→ **What you should do**
List, in order of appearance, every Bible reference (book, chapter and verse) given in parentheses in the text on friendships and insecurity.

I am going to talk to all the ladies about some baggage I've been carrying around. Guys deal with this stuff, too, it's just a little different. When I was younger there were three of us girls that were thick as thieves. As one can imagine, however, threes a crowd and one of us was left out from time to time. That someone was usually me. I was younger and tended to be a little bossy and annoying. As an adult, I can see why I was left out. However, it still hurt and I carry that insecurity to this day.

Have you ever wondered why people will drop everything, or so it seems, for certain friends but you get left in the dust? You show up to as much as you possibly can supporting your posse of gals yet when it comes to something for you all you hear are crickets? Just me? Well, every once in awhile I find myself in a funk and wonder what they've got that I am lacking? I assume something must be wrong with me otherwise I would receive the same caring, kind, loving, VIP treatment that she is getting. It's a dark place to go and definitely not what we were created for. Relationships weren't meant to be competitions. Yet, oftentimes that is exactly what we make them out to be. It's her against me. Or, she must have something I don't. Or, the worst one of them all, something must be wrong with me.

I try not to let myself stay in that place of baggage for too long. I remind myself that my life isn't measured by how many people are on my guest list. When I lay may head down at night, I am not fulfilled by the attention from others. My cup is filled by the one who sustains me: Jesus. He is the only RSVP I need.

Maneuvering through friendships is hard. We have all this junk from our past that taints our future relationships. We mix different personalities and lots of baggage together and all wind up a mess feeling alone not realizing that we are all struggling.

I am a relational girl. I love connecting with others, loving on them and doing life together. I realize that people will fail me. A lot. It's not necessarily their intention, it's just life. I cannot seek my satisfaction or life's worth in relationships. I will be disappointed every time if I do. My wholeness comes from an eternal God who has a future and a hope for me (Jeremiah 29:11). He has a plan that started before He knit me together in my mother's womb (Psalm 139:13). He is unchanging, the beginning and the end, and the Alpha and Omega (Revelation 22:13). His love never fails (Psalm 146:4). He will never forsake me (Hebrews 13:5).

So, the next time my relationships get murky and I start to feel like the odd ball, I will remember Who fulfills me. I will remember that only He can sustain me and will not fail me. I will still love and I will still try working towards healthy relationships in which we both encourage, build up, and give to one another. But, my feet will land on my Solid Rock.

→ **Information provided**
Computed values

crystal, symmetry, system, method, remark, result, observed
BaFGaSi, P4/nmm, in the BaAlSiF lattice, DFT-LDA, doubtful, electronic DOS in a window of about ±0.2 eV centered on the Fermi energy 0.131 states/eV per atom, -
GaIn₄P₂Sb₃, C2, -, N12, doubtful: it includes the strain energy of another functional's geometry, ΔEf 0.12 eV per atom, -
AlCo₃Ru₃, R3m, -, PET-OMat-S (machine-learned potential), not the ground state, lowest ω_opt(Γ) (< 0 if imaginary) 59.85 1/cm, -
CuIrMnZn, F-43m, -, DFT-LDA, not the ground state, magnetization M 0.89 μB/atom, -
TiS, I41md, -, GGA-PBEsol, -, c44 108.4 GPa; VRH Poisson's ratio 0.214; longitudinal sound speed in the polycrystalline material 8.188 km s⁻¹; shear sound speed (polycrystalline) 4.941 km s⁻¹; Debye temperature from elastic constants 669.8 K, -
Cd₃Hg₂S₃Te₂, I-4m2, -, Stillinger-Weber (force field), -, c44 29.12 GPa; VRH Poisson's ratio 0.303; longitudinal sound speed in the polycrystalline material 3.600 km s⁻¹; shear sound speed (polycrystalline) 1.915 km s⁻¹; Debye temperature from elastic constants 209.3 K, -
C₁₀H₄F₂O₂S, Pnma, -, HSE06+D3, -, average volume per atom 11.4 Å³ per atom, "volume 11.22 Å³/atom (120 K, diffraction)"
Ta3Rh5, Cmmm, -1.2% biaxial strain in the (010) plane, GGA-PBEsol, -, average volume per atom 14.9 Å³ per atom, -
As₂PbPd₇, I4/mmm, -, r²SCAN, doubtful, electronic DOS in a window of about ±0.2 eV centered on the Fermi energy 0.431 states/eV per atom, -
C₈H₆Cl₄, P-1, -, r²SCAN+D4, -, ΔEf -0.19 eV per atom, -
Mo₅Ta₂W, I4/mmm, -, PET-MAD-S 1.6 (machine-learned potential), -, B0 188 GPa, -
C₄H₈N₁₀O₈, P-1, under biaxial strain of -1.5% in the (001) plane, HSE06+D3(BJ), doubtful, conduction-band effective mass 3.80 m_0, -
MoSe₈Ti₃, P-3m1, -, rev-vdW-DF2, -, ΔEf -0.97 eV per atom, -
Sn3Ge2SiN8, R3m, +1% uniaxial strain along [1-100], DFT-LDA, -, computed minimum direct energy gap 0.648 eV, -
MoNi₂Ru₃, Amm2, -, HSE, -, computed E_gap 0.00 eV, -
Hg₅S₂SeTe₂, C2/m, in the Sn₅S₂SeTe₂ lattice, r²SCAN, -, average nearest-neighbour interatomic distance 2.718 Å; average nearest-neighbor distance at the 6-coordinate Hg site 3.053 Å, -
Cu₃NiZr₁₂, I4/mmm, -, DFT-LDA, -, electronic DOS in a window of about ±0.4 eV centered on the Fermi energy 0.954 states/eV per atom, -
wolframite InO₄Ta, P2/c, -, HSE06@PBE, -, computed E_gap 5.44 eV, -
Ru3NiGa4, R-3m, -, r²SCAN, -, average volume per atom 13.2 Å³ per atom, -
Cs₃Sb₃Sn, Cm, -, MACE-MPA-0 (machine-learned potential), -, Voigt–Reuss–Hill shear modulus 7.14 GPa; Hill Young's modulus EH 18.33 GPa; VRH Poisson's ratio 0.284; longitudinal sound speed in the polycrystalline material 2.278 km s⁻¹; shear sound speed (polycrystalline) 1.250 km s⁻¹; Debye temperature from elastic constants 115.9 K, -
Al₃Ga₃In₂Sb₈, P3m1, -, r²SCANh, -, computed E_gap 0.76 eV, -
CdF₆Ir, R-3, in the HgIrF₆ lattice, GGA-PBEsol, -, electronic DOS in a window of about ±0.2 eV centered on the Fermi energy 0.869 states/eV per atom; spin polarization near the Fermi level -97.91 %; Voigt–Reuss–Hill shear modulus 13.46 GPa; Hill Young's modulus EH 33.43 GPa; c11 31.57 GPa; c12 6.73 GPa, -
S₃Se₅W₄, Pm, under biaxial strain of +0.8% in the (001) plane, r²SCAN+D3(BJ), -, direction-averaged hole mass mh (harmonic mean) 0.713 m_0; E_strained − E_unstrained 1.957 meV atom⁻¹; average of the two in-plane principal stresses (tension taken as positive) 2.065 GPa, -
BCZr₂, Cmcm, -, PET-OMat-S (machine-learned potential), -, average volume per atom 13.5 Å³ per atom, -
D022 Al₃V, -, shear strain of +1.2% between the [100] and [001] directions, WC, -, power reflection coefficient at 589 nm 55.10 %; real part of the complex refractive index at 589 nm 5.194; k at 589 nm 2.812; real part of the complex refractive index at 193 nm 0.857; k at 193 nm 3.138, -
SrNiCuSi, P63mc, +1.6% uniaxial strain along [11-20], r²SCAN, -, average volume per atom 19.1 Å³ per atom, -
AlB₂P₄Sb, P3m1, in the GaAlB₂P₄ lattice, HSE, -, computed E_gap 0.00 eV, -
Ti8SiC3, R-3m, +2.4% biaxial strain in the (10-10) plane, r²SCAN, -, average volume per atom 15.4 Å³ per atom, -
Fe₃Pt₂, P-3m1, in the Fe₃Ni₂ lattice, DFT-LDA, -, computed E_gap 0.00 eV, -
TaNbPd, P4/nmm, -3% biaxial strain in the (001) plane, SCAN+rVV10, -, electronic DOS in a window of about ±0.2 eV centered on the Fermi energy 0.682 states/eV per atom, -
Bi2AlS4Cl, C2/m, -, GGA-PBEsol, -, average volume per atom 22.2 Å³ per atom, -
As₂SSe₂, R-3m, at p = 4 GPa, PBEsol+D3(BJ), -, average volume per atom 19.8 Å³ per atom, -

Formula  Space group  Case  Method  Remark  Result
the gas-phase dissociation Mo(iPrCp)H2 → MoH2 + iPrCp  -  -  PBE0-D3(BJ)//ωB97X-D3(BJ)  not checked against measurements  bond cleavage energy at 0 K 3.37 eV
bare Si(001) slab with the (2×1) reconstruction  -  band of the Si-H stretch of SiH bonded to three Si (one mode per cell) at the reacting site after the step GeH4(g) → GeH3* + H* (at the two atoms of one dimer (bare Si and bare Si)), A_cell = 2.4 nm²  rev-vdW-DF2  not checked against measurements; the product may have lower forms  IIR per cell (E ⊥ surface) 15 km/mol
amorphous Si3N4 with 4.3 NH2 and 4.3 NH per nm²  -  reaction [C2H3O2]* + Ti(NMe2)4 → NMe2* + [C2H3O2]Ti(NMe2)3 (Ti(NMe2)4 = tetrakis(dimethylamido)titanium) at a full inhibitor layer of acetic acid (bound by AcOH + NH2* → C2H3O2* + NH3; 4.3 per nm²), 1.16 nm² cell, gas at 10 Pa  transition-state theory on HSE06-D3(BJ)//r²SCAN+rVV10  not checked against measurements; its edge-sharing tetrahedra may be unusually reactive; one patch of a glass that a learned potential made; the slab has a lower form; with estimated vibrations  log10 of the net turnover frequency in s⁻¹ at 150 °C, neglecting competing reactions -31.9; log10 of the net turnover frequency in s⁻¹ at 250 °C, neglecting competing reactions -26.7; log10 of the net turnover frequency in s⁻¹ at 350 °C, neglecting competing reactions -23.2
gas-phase reaction BiMe2(OH) → BiMe2 + OH  -  -  r²SCAN-D4//PBE0-D3(BJ)  not checked against measurements  bond dissociation enthalpy at 298 K 299.7 kJ/mol
NBr⁺ formation from gas-phase NBr2 (e⁻ + NBr2 → NBr⁺ + Br + 2e⁻)  -  -  CCSD(T)//ωB97X-D3(BJ)  not checked against measurements  0 K thermochemical threshold energy 11.87 eV
gas-phase reaction WF4 → WF3 + F  -  -  CCSD(T)//PBE0-D3(BJ)  -  bond dissociation enthalpy at 298 K 524.0 kJ/mol
m-phase ZrO2(010) film between TiN(001) contacts with 5.5 added oxygen atoms per square nanometer  -  Ti atom (bonded to 1 O at 1.76 Å and 5 N at 2.04 to 2.31 Å; bonded to the added O; in the electrode's outer plane) at interstitial O (1.8 Å into the monoclinic ZrO2(010) from the electrode's outer plane) in a stack  r²SCAN ΔSCF  atoms' shifts narrowly missed their lab check; one small model of the interface; includes a wider rearrangement of the stack  EB(Ti 2p, with defect) − EB(Ti 2p, same atom without defect) -0.14 eV
reactant complex (RC) for the insertion reaction MoO2F2 + SiCl2 → MoO2(SiCl2F)F in the gas phase  -  spin multiplicity 1  PBE0-D3(BJ)//ωB97X-D3(BJ)  not checked against measurements  298 K enthalpy referenced to the isolated reactants -54.4 kJ/mol
RuO4 adsorbed on Ru(10-11)  -  -  detailed balance with unit sticking on r²SCAN+rVV10//rev-vdW-DF2  the same calculation in rev-vdW-DF2 missed its lab check on binding energies; some starts fell apart, so it may be short-lived  lg(k_des/s⁻¹) at T = 200 °C -57.5; lg(k_des/s⁻¹) at T = 300 °C -44.6; lg(k_des/s⁻¹) at T = 400 °C -35.5
orthorhombic TiSi2  Fddd, No. 70  iron dopant on a titanium site (Fe_Ti)  RPBE on r²SCAN geometries  -  μ(Fe) 0.0 μB
reaction Mo(PhEt)2* → Mo(PhEt)* + PhEt* on Mo(321)  -  PhEt: ethylbenzene  rev-vdW-DF2  this method puts whole depositions too far uphill  reaction energy for separately adsorbed reactants and products -0.47 eV
hydroxylated monoclinic ZrO2(-111) (bridging OH density 4.5 nm⁻²)  -  band of the O-H stretch of OH bonded to two Zr (the higher in wavenumber of 2 such; one mode per cell) at the reacting site after the step O-H* + HfCl4 → O-HfCl3* + HCl, A_cell = 1.3 nm²  r²SCAN+rVV10  such values missed their lab check in r2SCAN+rVV10; the product may have lower forms  harmonic normal-mode frequency 3769 cm-1; ν_anh (Morse estimate) 3581 cm-1; harmonic vibrational frequency upon H-to-D isotopic substitution 2743 cm-1
orthorhombic BaAl2Si2  Cmcm, No. 63  at the r2SCAN equilibrium geometry, lattice constants ordered a < c < b  r²SCAN  -  a-axis ρ₀λ figure of merit in the constant-mean-free-path approximation 44.8 ×10⁻¹⁶ Ω m²; resistivity–mean free path product for transport along b, constant-λ approximation 54.8 ×10⁻¹⁶ Ω m²; ρ₀λ product along c (constant mean free path approximation) 77.0 ×10⁻¹⁶ Ω m²; ρ0λ from the directionally averaged conductivity in the constant-mean-free-path approximation 56.0 ×10⁻¹⁶ Ω m²
gas-phase dissociative electron attachment e⁻ + Mo(NtBu)(OH)2 → Mo(OH)2⁻ + NtBu  -  -  PBE0-D3(BJ)//ωB97X-D3(BJ)  not checked against measurements; a ground state's spin is unsure  0 K thermochemical threshold energy 3.94 eV
entrance-channel complex of the gas-phase WCl5 + Si(OH)(NH2)3 → W(OSi(NH2)3)Cl4 + HCl reaction  -  doublet; second reactant: a molecular model of a silanol on nitride; surface modeled: silicon nitride  PBE0-D3(BJ)//ωB97X-D3(BJ)  not checked against measurements; strong spin-orbit coupling is left out  298 K enthalpy referenced to the isolated reactants -129.3 kJ/mol
the aqueous oxidation of the Si-Si bond of SiH3-SiH3 (a cluster model of silicon) by H2O2 with NH3  -  3 further explicit waters, etchant at 1 mol/L, its parts already together, multistep oxidation  ωB97M-V/SMD//B3LYP-D4  this method missed its lab check  electronic energy of the reactant complex relative to the isolated reactants -19.2 kJ/mol; ΔE_elec of TS1 (Si-O formation) vs. separated reactants -0.1 kJ/mol; electronic energy of the intermediate adduct with respect to the isolated reactants -5.6 kJ/mol; electronic energy of the second transition state relative to the separated reactants (Si-O forms, Si-Si breaks and O-O breaks) 32.9 kJ/mol; electronic energy of the product complex relative to the isolated reactants -535.2 kJ/mol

→ **Solution for this exercise**
Jeremiah 29:11
Psalm 139:13
Revelation 22:13
Psalm 146:4
Hebrews 13:5